I got in touch with La-Toya about jerk chicken, but she played around with a couple of recipes and had a better idea. The problem with jerk chicken is that because the spice blend is so similar, you’d be pairing it with beer on a complimentary basis. That was more or less what I wanted to avoid by skipping the pumpkin pie and dessert angles. I’m sure it would work, but she came up with a pairing that’s a great deal more interesting.
JAMAICAN CURRY CHICKEN
1lb boneless skinless thighs
4 tbsp. vegetable oil
4 tbsp curry powder
1 tbsp garlic powder
Salt and pepper to taste
6-7 pimento seeds crushed
1 medium onion diced
1 bell pepper diced
1/2 Scotch bonnet pepper
6 spring’s fresh thyme
4 medium size potatoes
2 c. water
Heat oil in pan till smoking level. Cut up chicken in bite size pieces, place in a bowl. Add in all ingredients except potatoes and water. Place chicken mixture in pot, stir, and cook on high add water. Cook, till it comes to a boil, stir, lower heat until chicken is almost cooked. Add in potatoes. Cook until water is thickened.
Serve over steamed white rice or with roti.
This is what your food looks like if your professional cook friend takes the pictures and sends them to you.
Now, this is a vastly different flavour profile than what I started out with, and in terms of cooking curry at home, I’m lost at sea. What better way to learn than by doing?
The reason that this works is because of the pimento seeds (which I discovered are allspice after 10 minutes of standing in the spice aisle) and the thyme. The thyme plays with whatever earthiness is in the beer as a result of the hopping as an aroma, while the allspice comes through in the heat at the back of the palate. Now this makes a great deal of sense as a pairing because the heat from the Scotch Bonnet is just enough to make you want a mouthful of a cold beer. The spice mix from the Pumpkin beer chases the heat with the carbonation, but from a sensory standpoint it lends even more depth to the curry by suggesting spices that it doesn’t necessarily contain.

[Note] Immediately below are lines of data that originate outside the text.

DFT results

Crystal, Space group, System, Method, Remark, Result
the 180° domain wall on (010) in polar orthorhombic (Pca21) Hf0.5Zr0.5O2, -, "with the tetragonal pattern kept and the polar layers shifted by half a cell, cations ordered in planes that alternate along b", r²SCAN+rVV10, not checked against measurements, "difference in polarization between the two sides of the wall, O staying in its cation tetrahedron 108.1 μC/cm2; excess thickness due to the domain wall 8 pm"
"m-phase ZrO₂ (P21/c), Si dopant at 3.12% of cation sites, non-charge-compensated O vacancies at 1.56% of O sites", -, "stress-free, Zr₃₁SiO₆₃ SQS supercell, one configuration", HSE06 on r²SCAN+rVV10 geometries, not checked against measurements, calculated energy gap (counting any defect levels) 1.93 eV
4H-SiC, -, "interstitial sodium (Naᵢ) diffusion, path: the lowest for long-range travel within one plane, charge +1", r²SCAN, not checked against measurements, "lowest principal value of the migration dipole tensor, P_saddle − ⟨P_ground⟩ with the ground state averaged over its orientations (positive when it dilates the lattice) -5.4 eV; intermediate principal value of the saddle-point elastic dipole tensor relative to the orientation-averaged ground state (positive = expansive) -2.5 eV; largest principal value of the saddle-point elastic dipole tensor relative to the orientationally averaged ground-state dipole tensor (positive for lattice expansion) 21.4 eV"
the gas-phase dissociative ionization e⁻ + ZrF(OH)3 → Zr(OH)3⁺ + F + 2 e⁻, -, -, ωB97M-V//ωB97X-D3(BJ), not checked against measurements, thermodynamic threshold (T = 0 K) 13.02 eV
hydroxylated (1̄11) face of monoclinic-phase HfO₂ bearing 2.3 terminal and 2.3 bridging OH groups per square nanometer, -, surface O atom (bonded to 4 Hf; 2.8 Å below the surface's top heavy atom; one of 6 alike), HSE06 ΔSCF on r²SCAN+rVV10 geometries, "its lab check passed, but had no case like this", vacuum-referenced O 1s core-level binding energy calibrated against one experimental peak 535.54 eV; EB(O 1s) − EB(substrate O 1s) 0.34 eV
the reaction SiH3CH3* → SiH2CH3* + H* on Si-terminated CoSi2(111), -, -, rev-vdW-DF2, this method missed its lab check, "ETS − EIS, with the adsorbed reactant as initial state 0.40 eV; Ea,app (from the gas-phase reactant) 0.12 eV"
low-density amorphous structure of InGaZnO₄ at 5.24 grams per cubic centimetre, -, "O atom (bonded to 2 In and 2 Zn; 3.32 Å from the defect) at interstitial H (charge -1; as a hydroxyl; nearest metals Zn at 2.5 Å, In at 2.7 Å, In at 2.7 Å, Zn at 3.1 Å and In at 3.3 Å)", r²SCAN, "such values missed their lab check; a learned potential made the glass; it may ionize in a larger cell; metals trap two of the electrons, and in HSE06 such forms are almost never as stable as charge +1; includes a lasting rearrangement of the glass", ¹⁷O quadrupolar coupling constant C_Q 3.98 MHz; EFG asymmetry parameter η 0.54
the gas-phase reaction SiH3(hmds) → SiH2 + SiMe3(NHSiMe3), -, hmds: bis(trimethylsilyl)amido, transition-state theory on r²SCAN-D4//PBE0-D3(BJ), not checked against measurements; the saddle lies below the separated products, log10 of the HPL rate constant k∞ in s⁻¹ at 200 °C -17.4; log10 of the HPL rate constant k∞ in s⁻¹ at 300 °C -12.0; log10 of the HPL rate constant k∞ in s⁻¹ at 400 °C -8.2
Al in place of Hf at the 180° domain wall on (100) in polar orthorhombic (Pca21) Hf0.5Zr0.5O2, -, "with the tetragonal pattern kept and the polar layers in register, cations ordered in planes that alternate along c, charge -1, defect at (0, 0, 0) of the non-polar parent's cell, one defect per 51 Å² of wall", r²SCAN on r²SCAN+rVV10 geometries, "not checked against measurements; the two domains differ here, though by symmetry they shouldn't; the fixed cell favours places midway through a step; uncorrected for its images' field, which can attract the wall", domain-wall binding energy of the defect (positive = bound) -0.039 eV
TiC, Fm-3m, "cleavage on the (111) plane, cut between atomic planes 1.25 Å apart, with C outermost on one side and Ti on the other", r²SCAN, r2SCAN probably overstates the clean faces' magnetism, "rigid decohesion energy at an opening of 1.05 Å 6.662 J m⁻²; rigid decohesion energy at an opening of 1.4 Å 8.739 J m⁻²; rigid decohesion energy at an opening of 1.9 Å 10.593 J m⁻²; rigid decohesion energy at an opening of 2.6 Å 11.727 J m⁻²; rigid decohesion energy at an opening of 3.6 Å 12.087 J m⁻²; ideal work of separation (rigid, fully separated) 12.360 J m⁻²"
In in place of one Si atom in the top plane of the Si-terminated Mo3Si(110) surface, -, -, BEEF-vdW on rescaled rev-vdW-DF2 geometries, the same calculation in rev-vdW-DF2 missed its lab check on pure metals, "substitution energy of In for Si (In referenced to gas-phase InH₃ minus 3/2 H₂, Si to solid Si) -1.26 eV; ΔE_seg (this site minus the equivalent site at 3.2 Å depth) -1.46 eV"
the aqueous oxidation of the Si-Si bond of SiH(OSiH3)(SiH3)-SiH3 (a cluster model of silicon's native oxide) by peracetic acid, -, "3 further explicit waters, etchant at 1 mol/L, multistep oxidation", PBE0-D3(BJ)/SMD//B3LYP-D4, this method missed its lab check, "free energy of activation ΔG_act (25 °C, max. rise from reactants or any prior minimum) 78.2 kJ/mol; log10 of the reaction rate per bond in 1/s from the Eyring equation at 25 °C with 1 M etchant -0.9"
gaseous Al(allyl)2, -, name: bis(allyl)aluminium, ωB97M-V without VV10//ωB97X-D3(BJ), not checked against measurements, average static electronic dipole polarizability 17.3 Å^3
"Pca2₁ ZrO₂ with 3.12% Mg on cation sites, compensated by vacancies on 1.56% of O sites", -, "+3% biaxially strained (111) film, disorder represented by a single Zr₃₁MgO₆₃ SQS, concerted polarization flip via Pbcm as the oxygens pass between cations from one side of their plane to the other", HSE06 on r²SCAN+rVV10 geometries, the polar phase is strongly distorted, calculated energy gap (at the transition state) 4.97 eV
gas-phase reaction Al(C2H5)2(EtCp) → Al(C2H5)(EtCp) + C2H5, -, -, r²SCAN-D4//PBE0-D3(BJ), not checked against measurements, reaction enthalpy at 298 K 271.5 kJ/mol
amorphous SiO2 on amorphous InGaZnO4 (model 2), -, Ga atom (bonded to 4 O at 1.82 to 1.87 Å; 2.3 Å from the defect's centre; 3.5 Å into the amorphous InGaZnO4 from the interface) at interstitial H (charge +1; 5.0 Å into the amorphous InGaZnO4 from the interface) in a stack, HSE06, one small model of the interface; includes a wider rearrangement of the stack, "gallium partial atomic charge (IAO scheme, ground state) 1.06 e"
hydroxylated monoclinic ZrO₂(1̄11) facet bearing 4.5 bridging OH groups per square nanometer, -, "reaction O-H* + Zr(NMe2)4 → O-Zr(NMe2)3* + HNMe2 (Zr(NMe2)4 = tetrakis(dimethylamido)zirconium) at a full inhibitor layer of (dimethylamino)trimethylsilane (bound by SiMe3(NMe2) + H* → SiC3H9* + C2H7N; 3.0 per nm²), less one molecule per cell,, in-plane cell area 1.33 nm², pressure of the gas 10 Pa", transition-state theory on optB88-vdW//r²SCAN+rVV10, not checked against measurements; a higher saddle may lie on the way; an unconfirmed saddle; with estimated vibrations, "log10 of the net rate per site in s⁻¹ at 150 °C, ignoring competing reactions 1.3; log10 of the net rate per site in s⁻¹ at 250 °C, ignoring competing reactions -0.2; log10 of the net rate per site in s⁻¹ at 350 °C, ignoring competing reactions -1.1"
"In-Ga-Zn oxide (amorphous, 3:1:1 metal atomic ratio)", -, "In atom (bonded to 5 O; 3.20 Å from the defect) at an O vacancy holding two H (charge +2; as one H on metal and a hydroxyl; the missing O was bonded to 3 In and 1 Ga; nearest metals Ga at 1.7 Å, In at 2.3 Å, In at 2.6 Å, In at 2.9 Å and In at 3.3 Å)", HSE06 on r²SCAN geometries, "such values missed their lab check, which had only other elements; a learned potential made the glass", nuclear quadrupole interaction constant C_Q(¹¹⁵In) 253 MHz
"dissociative electron ionisation of an isolated SnHI₂ molecule into SnHI⁺, atomic iodine and 2 outgoing electrons", -, -, r²SCAN-D4//ωB97X-D3(BJ), not checked against measurements, thermodynamic threshold (T = 0 K) 10.10 eV
bare copper(111), -, "bis(cyclopentadienyl)ruthenium adsorbed on a full inhibitor layer of 3-hexyne (bound by hexyne → C6H9* + ½ H2; 2.7 per nm²), 1.48 nm² supercell", transition-state theory on r²SCAN+rVV10, not checked against measurements; with estimated vibrations, Arrhenius activation energy of molecular desorption at 250 °C 0.49 eV; log10(A_des / s⁻¹) for molecular desorption at 250 °C 16.3; common logarithm of k_des in s⁻¹ for the molecularly adsorbed species leaving intact at 150 °C 10.4; common logarithm of k_des in s⁻¹ for the molecularly adsorbed species leaving intact at 250 °C 11.6; common logarithm of k_des in s⁻¹ for the molecularly adsorbed species leaving intact at 350 °C 12.3
*MoO₂I₂ + *Al → *MoO₂I + *AlI on Mo(321), -, -, RPBE//rev-vdW-DF2, this method puts whole depositions too far uphill, ΔEr (each adsorbed species calculated separately) 0.05 eV
gaseous SnCl3(NEt2), -, name: trichloro(diethylamido)tin, binary-encounter-Bethe (BEB) theory on Hartree-Fock orbitals with an ωB97M-V threshold, not checked against measurements, peak electron-impact total ionization cross section (TICS) 24.3 Å²; incident electron energy at maximum ionization cross section 74 eV
surface reaction TaNBr₃(ads) → TaBr₃(ads) + N(ads) on ε-TaN(101̄1) with N termination, -, -, harmonic transition-state theory on r²SCAN+rVV10//rev-vdW-DF2, "the same calculation in rev-vdW-DF2 missed its lab check on barriers; the saddle has no imaginary mode on a rigid slab; the barrier may be too low, as DFT didn't follow the whole path", "lg(k_fwd/s⁻¹) at 200 °C -6.8; lg(k_fwd/s⁻¹) at 300 °C -3.4; lg(k_fwd/s⁻¹) at 400 °C -1.0; log₁₀(k_−1/s⁻¹), reverse step, per site with θ = 1 for each reacting adsorbate, T = 300 °C 4.8"
bare TiN(100) versus amorphous SiO₂ with 4.1 OH per nm², -, "initial uptake of tricarbonyl(trimethylenemethane)ruthenium after the inhibitor (tert-butyl)(dimethylamino)dimethylsilane (100 Pa; a full layer wherever it stays), partial pressure of the precursor: 10 Pa", transition-state theory on r²SCAN+rVV10 (no better than guessing on published processes), "this method missed its lab check on sticking probabilities; first steps on ideal surfaces, not a film's selectivity; one patch of a glass that a learned potential made; the limits are for a further step that takes 1 s or no time; the reference surface relaxed to a lower form; the slab has a lower form; this approach missed its lab check on selectivity; uptake on SiO2 is rough", lower limit of lg(r_TiN(100)/r_SiO₂) at 150 °C 18.3; lower limit of lg(r_TiN(100)/r_SiO₂) at 250 °C 12.7; log10(r_TiN(100)/r_SiO₂) upper bound (150 °C) 21.8; log10(r_TiN(100)/r_SiO₂) upper bound (250 °C) 21.3
bixbyite In2O3, Ia-3, "Rh on In's site, on the 8a site with 6 O neighbours at a mean 2.18 Å, with the pure elements as reservoirs", rev-vdW-DF2 with HSE06 band edges, not checked against measurements, formation energy ΔEf with the Fermi level at the center of the bandgap 1.76 eV; lowest-formation-energy charge state at midgap 1 e
the gas-phase dissociative electron attachment e⁻ + B(SH)3 → B(SH)2⁻ + SH, -, -, CCSD(T)//ωB97X-D3(BJ), not checked against measurements, thermodynamic threshold (T = 0 K) 3.10 eV
(0001) face of beta-Si₃N₄ carrying 6.0 NH₂ sites and 6.0 NH sites per nm², -, "band of the antisymmetric N-C stretch of CH3 bonded to N (mixed with the skeletal bend at Hf bonded to five N; rock of CH3 bonded to N; 2 modes per cell) at the reacting site after the step N-H* + Hf(NMe2)4 → N-Hf(NMe2)3* + HNMe2, cell area 1.5 nm²", PBEsol, such values missed their lab check in r2SCAN+rVV10; the product may have lower forms, harmonic vibrational frequency (intensity-weighted average) 1171 1/cm
Si3N4 on the polar faces of GaN, -, Ga atom (bonded to 1 H at 1.60 Å and 3 N at 1.95 to 1.96 Å; 2.3 Å from the defect's centre; 0.7 Å into the GaN from the interface at the Ga face (0001) of GaN) at an N vacancy (charge -1; 1.5 Å into the amorphous Si3N4 from the interface at the Ga face (0001) of GaN) in a stack, HSE06 ΔSCF, atoms' shifts narrowly missed their lab check; one small model of the interface; a bond of the stack has broken, Ga 2p chemical shift relative to the same atom in the absence of the defect -0.99 eV
CH₃CH₂CH₂/W(110), -, -, RPBE//rev-vdW-DF2, the same calculation in rev-vdW-DF2 missed its lab check, formation energy referenced to gas-phase CH₄ and H₂ 2.06 eV
AlB2-type ScB₂, "P6/mmm, #191", -, r²SCAN with spin–orbit coupling, not checked against measurements, ρ₀λ product along a (constant mean free path approximation) 9.98 ×10⁻¹⁶ Ω m²; ρ₀λ product along c (constant mean free path approximation) 12.1 ×10⁻¹⁶ Ω m²; orientation-averaged ρ₀λ figure of merit in the constant-mean-free-path approximation 10.6 ×10⁻¹⁶ Ω m²
originally bare (0001) face of alpha-Al₂O₃ with 5.1 oxygen atoms removed per square nanometer and 2 F put in place of each, -, "removal of one surface atom as AlF3(g), 1.37 nm² surface cell", HSE06//r²SCAN+rVV10, not checked against measurements; an upper bound, "ΔE_removal at the most favorable site found, with any ligands drawn from the surface 3.36 eV"
gaseous BH(NH3), -, name: amminehydridoboron, ωB97M-V//ωB97X-D3(BJ), a ground state's spin is unsure, Eel(S = 1) − Eel(S = 0) 0.39 eV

Salting slightly higher than normal is not a bad idea because of the steamed rice and the constrasting sugars in the beer.
Now, when I mentioned I might be doing this on facebook, Garrett Oliver from Brooklyn suggested that you’d probably want quite a sweet pumpkin beer if you were going to pair with Jamaican food. I can certainly see how he would have been right if we’d gone with jerk chicken. Because we went with curry, I think that the slightly wheaty finish on the Nightmare on Mill Street works pretty well. Also, from the standpoint of personal preference, I have to suggest that you really want a lighter alcohol pumpkin beer than some of the monsters out there. The dish is spicy enough that you are likely to want more than one beer with it. Safety first.
And this is what it looks like when you do it at home and are not interested in plating. Still tasty.
WHAT DID WE LEARN
1) The proper soundtrack for this dish is Jimmy Cliff’s The Harder They Come
2) La-Toya Fagon knows what she’s doing, which is not exactly a surprise since she always struck me as extremely competent. She managed to steer me to a more complex pairing from a less complex one. Good eye, and I think a good appreciation of what I’m trying to do.
3) If it says ½ scotch bonnet, don’t go adding a whole one, especially if you’re new to the flavour profile. I know you probably won’t have anything you can use the other half in, so just discard it. I mean, it cost you 10 cents, so this is no time to be miserly.